*** Text block

Recently it has become apparent that display and search advertising are converging.  Search agencies are entering the traditional display agency world (see iProspect’s acquistion of Range Online Media).  Search and display platforms are merging (eg, Google’s merging of the Adsense and DFP platforms in its AdExchange 2.0 due to debut next month).   Numerous studies (examples here and here ) over the last year or so have aimed to prove the impact display advertising has had on search – driven primarily by frustrated display marketers struggling and starting to succeed in proving the worth of the medium.

But the convergence has been driven and demonstrated by more than just actions of marketers and sellers trying to expand or defend their businesses.  Fundamental changes in the industry, primarily technological, are giving display marketers access to many of the tools and techniques that have made search marketing so successful.

Here are just some of the changes that are driving display advertising to a more accountable, scalable, lucrative, and “search-like” future.

  1. Intent -  Search, by its nature, reveals the consumer’s intent.  Display has focused on building awareness while the consumer’s mind is on something else.  Display technologies that have tried to directly respond to user intent (eg, contextual adware like WhenU and Claria) or to interrupt the consumer’s focus (eg, interstitials) have been met with consumer anger and frustration.  Advances in behavioral technology, particularly the decoupling of behavioral tracking from media through data exchanges like Exelate and Blue Kai, are now allowing marketers to target display ads based on user intent in a much less aggressive, more consumer friendly manner.
  2. Creative -  The flexibility of text ads allows for virtually unlimited versions according to the particular targeting.  These versions can be quickly optimized based on performance data.  Historically display ads were expensive to create and to optimize quickly and economically.  Adready and Google’s Ad Bullder, among others, now make it easy and quick to create display ads that are good enough to test a marketing concept.  Tumri, Teracent and Dapper allow smart marketers to optimize the creative in real time and make sure that the most relevant and best performing offer is presented to the consumer at the right time.
  3. Granularity -  Display has been sold by site, network, or by channel within a network.  A buyer could add additional targeting parameters like age/gender, geography, etc, but the mere challenge of trafficking and measuring display limited the incentive for both the buyer and seller to try for more than high-level granularity with the maximum of a few variations.  Search, on the other hand, encouraged the creation of many granular placements and SEM firms often market their value in the ability to create an unbelievable number of placement variations.  Exchanges and marketplaces are allowing display marketers to break down display campaigns into increasingly precise and refined targeting placements.  This is allowing them to de-average inventory and find value where before there did not appear to be any.

******

- [Description of the task]:
According to the article on the convergence of display and search advertising, which agency's acquisition of Range Online Media is cited as a case of search agencies entering the traditional display agency world?

*** Data section

Task: estimate the ML-DFT-r2SCAN result for LiMoO2(NbO4) in P21/c.
Answer: CBM effective mass 4.5 m_e

Task: estimate the ML-DFT-r2SCAN result for ScCrS3 in R-3.
Answer: CBM effective mass 1.52 m_e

******

- [Task answer]:
iProspect